Second, the ECB is working to assist governments in Italy and elsewhere to reform their labor and business markets in ways that will make them freer and more capable of growth. The ECB has been doing that for many months.
Third, and perhaps most importantly, the ECB is working with the European Parliament to strengthen the Basel III capital requirements-and to build more stringent European and national capital requirements on top of them. (See this FT article and the Opinion of the European Central Bank dated January 25, 2012.) This is a fairly new thrust for the ECB.
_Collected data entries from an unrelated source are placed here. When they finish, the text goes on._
Calculated properties

Li6CoFe(CO3)2(PO4)2 [Pm] / r2SCAN+U / phosphorus 3p occupation number per atom: 1.1 / barycentre of the filled part of the P 3p band referenced to the valence band edge Ev: -6.97 eV / oxygen 2p occupation number per atom: 5.0 / barycentre of the filled part of the O 2p band referenced to the valence band edge Ev: -4.71 eV
PuAl2 [Fd-3m] / DFT (r2SCAN) / μ_Pu: 5.23 μB
zircon-type yttrium arsenate / DFT (r2SCAN) / modulus of elasticity in shear: 59.7 GPa / elastic modulus: 157 GPa / Poisson ratio: 0.31 / crystallographic density Dx: 4.81 g/cm^3 / bulk modulus: 137 GPa / universal elastic anisotropy index: 2.2; vs measured: density = 4.866 g/cm³ (chernovite, single crystal, calculated from X-ray cell), bulk modulus = 142 GPa (zircon, powder, 300 K, high-pressure XRD)
KNi(CO₃)₂ [R-3] / r2SCAN+U / average volume of potassium atoms by Bader partitioning: 19.7 Å3 / average volume of nickel atoms by Bader partitioning: 8.4 Å3 / average volume of carbon atoms by Bader partitioning: 3.1 Å3 / average volume of oxygen atoms by Bader partitioning: 14.4 Å3
BaPtGa4 [Cmcm] / DFT (r2SCAN) / gallium 4p occupation number per atom: 2.1 / occupied Ga 4p band center relative to the Fermi level: -2.99 eV
Th₄Fe₁₃Sn₅ [P4/mbm] / DFT (r2SCAN) / distance between nearest iron atoms: 2.44 Å / shortest Fe–Sn bond length: 2.60 Å / shortest Th–Sn bond length: 3.13 Å / shortest Th–Fe bond length: 3.20 Å
C₁₂H₁₈BrNO₃ [P2₁] / r2SCAN+rVV10 / electron effective mass m*: 5.40 m_e
VCuSi [Pnma] / DFT (r2SCAN) / N(EF): 0.29 per eV per atom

Simulation summary

Calculations on the reaction Al(CH3CH(CH3)O)(CH3)* → Al(CH3CH(CH3)O)* + CH3* on Al-terminated γ-TiAl(110) with rev-vdW-DF2 yield a stretched Al-C bond length in the TS geometry (bond breaking) of 2.50 angstrom, a modulus of the imaginary harmonic frequency of the transition structure on a rigid slab of 60 1/cm, a Bader charge on the adsorbate in the transition state (net) of -0.79 e and a zero-point energy correction to the forward activation energy of -0.03 eV.

Calculations on the reaction AlCpCl2* → AlCl2* + (Cp)* on Al/Co-terminated CoAl(110) with rev-vdW-DF2 yield a stretched Al-C bond length in the TS geometry (bond breaking) of 3.29 angstrom, a modulus of the imaginary harmonic frequency of the transition structure on a rigid slab of 84 1/cm, a Bader charge on the adsorbate in the transition state (net) of -0.51 e and a zero-point energy correction to the forward activation energy of -0.03 eV.

Calculations on the reaction Al(CH3CH(CH2)CH3)3Cl* + TiCpCl2* → Al(CH3CH(CH2)CH3)2Cl* + Ti(CH3CH(CH2)CH3)CpCl2* on Al-terminated Al3Ti(110) with rev-vdW-DF2 (remark: further bonds break past the saddle) yield a stretched Al-C bond length in the TS geometry (bond breaking) of 2.52 angstrom, a C–Ti distance in the transition state, forming bond of 2.34 angstrom, a modulus of the imaginary harmonic frequency of the transition structure on a rigid slab of 80 1/cm, a Bader charge on the adsorbate in the transition state (net) of -1.08 e and a zero-point energy correction to the forward activation energy of 0.05 eV.

With rev-vdW-DF2, we obtain for the reaction Al(C2H5)3* → Al(C2H5)2* + C2H5* on Al/Ni-terminated NiAl(110) precovered with 3.0 (Cp) per nm² (1.64 nm² cell) a stretched Al-C bond length in the TS geometry (bond breaking) of 2.71 angstrom, a modulus of the imaginary harmonic frequency of the transition structure on a rigid slab of 120 1/cm, a Bader charge on the adsorbate in the transition state (net) of -0.20 e and a zero-point energy correction to the forward activation energy of 0.03 eV.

CuSe (P6₃mc)
functional: MACE-MPA-0 (machine-learned potential)
remark: doubtful: it includes the strain energy of another functional's geometry
structural energy difference relative to the P63/mmc form: 14.08 meV atom⁻¹

InSb
functional: DFT (r2SCAN)
VRH shear modulus G: 22.23 GPa
Hill-averaged Young's modulus: 56.85 GPa
c11: 62.75 GPa
c12: 32.82 GPa
c44: 28.99 GPa
VRH Poisson's ratio: 0.279
experiment: shear modulus = 24.2 GPa (zincblende, isotropic polycrystal average), Young's modulus = 61.9 GPa (zincblende, isotropic polycrystal average), C11 = 69.18 GPa (zincblende, extrapolated to 0 K from 4.2 K, at 10 MHz, ultrasound), C12 = 36.49 GPa (single crystal, 298 K), C44 = 30.2 GPa (cubic ZnS structure), Poisson's ratio = 0.298 (isotropic average of measured elastic constants)

Ge₃N₄ (I4̄3d)
functional: rVV10
computed energy band gap: 1.85 eV

Cr₃Hf₃C₄ (P3m1)
functional: MACE-MPA-0 (machine-learned potential)
ΔHf: -0.32 eV/atom

ordered ZnS₀.₇₅Se₀.₂₅ (P3m1)
functional: r2SCAN+D4
low-frequency dielectric constant: 8.6

In2AlGaMg2O8 (Pm), +3% uniaxial strain along [001]
functional: DFT (PBE)
average electron effective mass: 0.26 m0

wurtzite ZnTe (P63mc)
functional: optB88-vdW
bulk elastic modulus: 44 GPa
experiment: ZnTe (F-43m): bulk modulus = 51 GPa

alpha-Li₂O, (110)-plane biaxial strain: +2.4%
functional: DFT (PBE)
computed energy band gap: 4.88 eV
experiment: unstrained Li2O (Fm-3m): optical gap = 6.6 eV (optical absorption)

The details of the new capital initiatives are important to specialists. But for most analysts and investors, it is enough to know that the capital requirements that the ECB is pushing and that the European Parliament is likely to adopt are sufficiently stringent that they will offset the European governments' guarantees of their banks' liabilities in the sense that the banks will no longer be able to grow without a proper basis in their capital accounts. That, by itself, will make European banking money much smarter. And it will restore European banks' ability to obtain liquidity for good projects on their own. The process of building the necessary capital will take a few years, but with the ECB's determination, the process is possible. And that is very good news indeed.
Consequences
When we get to the end of this complex tale of banks and bank capital, what should we see for the future? What we should see, if the European Parliament adopts what it has on the table, is a very good chance that the economic future will be brighter than most commentators have been predicting. And if that is correct, the stock market gains of the last few weeks are the beginning of a true bull market.
I recognize that each of the subjects I have discussed in this article is worth at least an article of its own, if not a PhD thesis. Many readers will not yet believe my assertions. I do not blame you. But just you wait . . . .
I believe this is the most important article I have written for Seeking Alpha.
Disclosure: I have no positions in any stocks mentioned, and no plans to initiate any positions within the next 72 hours.